● **About this exercise**: For each statement, answer yes or no as to whether it agrees with the forum thread below about a small piece of PHP code, and quote exactly the words of the thread that decide it: (a) fqservers claims to know PHP very well; (b) fqservers reports that the code suggested by Ken2k7 was successful; (c) the warning message refers to line 47.

● **Extract to read**:
================================

Small code, newbie to PHP

[fqservers]

Dear users,

 

I have the following function

 

<? 
$page = 0; 
$URL = "http://www.xxxxxxx.com/yyyyy.php/"; 
$page = @fopen($URL, "r");

 

And the function continues. I would like to exit the function if the above http://www.xxxxxxx.com/yyyyy.php/ does not exit. Because right now when i execite it for a non existing .php file it crashes my computer. I would really appreciate any help. Thank you.

 

P.S I have very little knowledge of PHP

 

 

 

 

[Ken2k7]

Try

<?php
$page = 0; 
$URL = "http://www.xxxxxxx.com/yyyyy.php/"; 
if (!fopen($URL, "r")) exit();
$page = @fopen($URL, "r");
?>

[fqservers]

Try

<?php
$page = 0; 
$URL = "http://www.xxxxxxx.com/yyyyy.php/"; 
if (!fopen($URL, "r")) exit();
$page = @fopen($URL, "r");
?>

 

OMG it worked. Thank you so much:

 

now rather than crashing my computer it displays the follwoing message.

 

Warning: fopen(http://www.xxxxxxx.com/yyyyy.php/) [function.fopen]: failed to open stream: HTTP request failed! HTTP/1.1 404 Not Found in /home/jessy/public_html/yyyyy.php on line 74

 

is it possible to alter this error message?

 

thank you for your help again.

[Ken2k7]

Define alter this message.

 

Does xxxxxxx.com and yyyyy.php exist?

================================

● **Data shown**:
Calculated properties

| compound | space group | case | method | remark | result | expt. |
|---|---|---|---|---|---|---|
| Zr₄CuZn | P4/mmm | with the lattice vectors of Ti₄CuZn | r2SCAN | - | density of states within about 0.2 eV of the Fermi level 0.755 states/eV per atom | - |
| MgGePN | I2₁2₁2₁ | - | PBEsol | - | longitudinal speed of sound in a polycrystal 6.311 km/s; transverse speed of sound in a polycrystal 3.427 km/s; elastic Debye temperature 451.5 K | - |
| ZrTa₃Si₂Ge₂Te₄ | Fmm2 | - | SOGGA11 | - | density of states within about 0.4 eV of the Fermi level 0.409 states/eV per atom | - |
| MgCdSe2 | P-4m2 | -2.4% biaxial strain in the (001) plane | PBEsol | - | energy relative to the unstrained cell 4.422 meV/atom; mean in-plane stress, positive in tension -1.089 GPa | - |
| Sc2CoIn | P4/mmm | -1% biaxial strain in the (100) plane | PET-OMat-S (machine-learned potential) | without LO-TO splitting | highest zone-center phonon frequency 265 cm⁻¹ | - |
| Pb₂HfSe₄ | I4/mmm | - | PBEsol | - | volume 28.1 Å³ per atom | - |
| Hf₂NbIn | P4/mmm | - | WC | doubtful | mean Fermi velocity 3.834 10⁵ m/s | - |
| KNaLiVTe₄ | I4̄ | - | HSE06 | - | theoretical band gap 1.30 eV | - |
| LaScAu2Ga2 | C2/m | - | OFR2 | - | theoretical band gap 0.00 eV | - |
| Cu2Bi2O2SSe | P4mm | - | rVV10 | - | bulk modulus 77 GPa | - |
| Zr₂PdAu | P4/mmm | - | PET-MAD-S 1.6 (machine-learned potential) | - | volume 19.1 Å³ per atom | - |
| PSN (Pb₂ScNbO₆) | R3̄ | - | SevenNet-l3i5 (machine-learned potential) | without LO-TO splitting | highest zone-center phonon frequency 747 cm⁻¹ | - |
| In₃GaAlN₅ | R3m | biaxial ε∥ = -3%, (101̄0) plane | r2SCAN | - | lattice constant c 40.47 Å; density 6.431 g/cm³; mean distance to the nearest neighbour 1.981 Å; shortest distance from Ga to its first shell of neighbours 1.892 Å; longest distance from Ga to its first shell of neighbours 2.048 Å; strain normal to the (10-10) plane 2.645 % | - |
| aluminium monotelluride (AlTe) | P3̄m1 | - | PET-MAD-S 1.6+D3(BJ) (machine-learned potential) | - | volume 31.0 Å³ per atom | - |
| Ti₂SbS | R3m | - | optB86b-vdW | - | volume 17.7 Å³ per atom | - |
| In₂Al₄Se₃S₃ | Cm | - | DD-r2SCANH | - | theoretical band gap 2.71 eV | - |
| Y₄AsTe₃ | Cmmm | - | HSE06 | - | theoretical band gap 0.00 eV | - |
| GeSH2 | Cm | - | r2SCANh | - | theoretical smallest direct gap 3.435 eV | - |
| AlB2-type hafnium diboride | - | - | LAK | - | density of states within about 0.4 eV of the Fermi level 0.096 states/eV per atom | - |
| NiCuC₄N₄ | Cmcm | - | r2SCAN+rVV10 | - | volume 14.5 Å³ per atom | - |
| B20 PtAl | P2₁3 | - | r2SCAN+SOC | - | volume 14.5 Å³ per atom | - |
| ZrGaInAl | Pmmm | - | HSE06 | - | lowest optical phonon at the zone centre (negative if imaginary) 108.6 cm⁻¹ | - |
| AuGaSe₂ | P1 | - | rev-vdW-DF2 | - | formation energy -0.23 eV per atom | - |
| Nb3Sb | Pm-3n | +2.4% biaxial strain in the (110) plane | optB86b-vdW | - | density of states within about 0.2 eV of the Fermi level 0.597 states/eV per atom; energy relative to the unstrained cell 18.00 meV/atom; mean in-plane stress, positive in tension 6.450 GPa | - |
| PtAgCu₃ | R3m | - | HSE03 | - | theoretical band gap 0.00 eV | - |
| NbTaC | P21/m | - | r2SCAN | - | volume 14.0 Å³ per atom | - |
| Pd₂AlGa | P4/mmm | - | PET-OMat-S (machine-learned potential) | - | shear modulus (Hill average) 38.14 GPa; Young's modulus (Hill average) 104.8 GPa; elastic constant C11 204.5 GPa; elastic constant C12 85.25 GPa; elastic constant C13 125.6 GPa; elastic constant C33 165.7 GPa | - |
| Ba2Zn3Si | P-6m2 | - | PET-OMAD-S (machine-learned potential) | - | volume 26.7 Å³ per atom | - |
| Fe₃PdB₂ | Fmm2 | - | HISS | - | density of states within about 0.4 eV of the Fermi level 0.274 states/eV per atom; spin polarisation near the Fermi level -14.57 %; largest spin moment on one atom 3.256 μB | - |
| LaScGa₂ | P4/mmm | uniaxial strain ∥ [001]: -1% | HISS | without LO-TO splitting | highest zone-center phonon frequency 211 cm⁻¹ | - |
| Ag₂CdSiS₂Se₂ | Fmm2 | - | r2SCAN | - | formation energy -0.49 eV per atom | - |
| Mo₃Ir | Pm3̄n | pressurized to 7.5 GPa | BEEF-vdW | - | theoretical band gap 0.00 eV | Mo3Ir (Pm-3n) at ambient pressure: band gap = 0 eV (a metal, no gap) |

================================

● **Expected output**:
(a) No: "I have very little knowledge of PHP"
(b) Yes: "OMG it worked."
(c) No: "on line 74"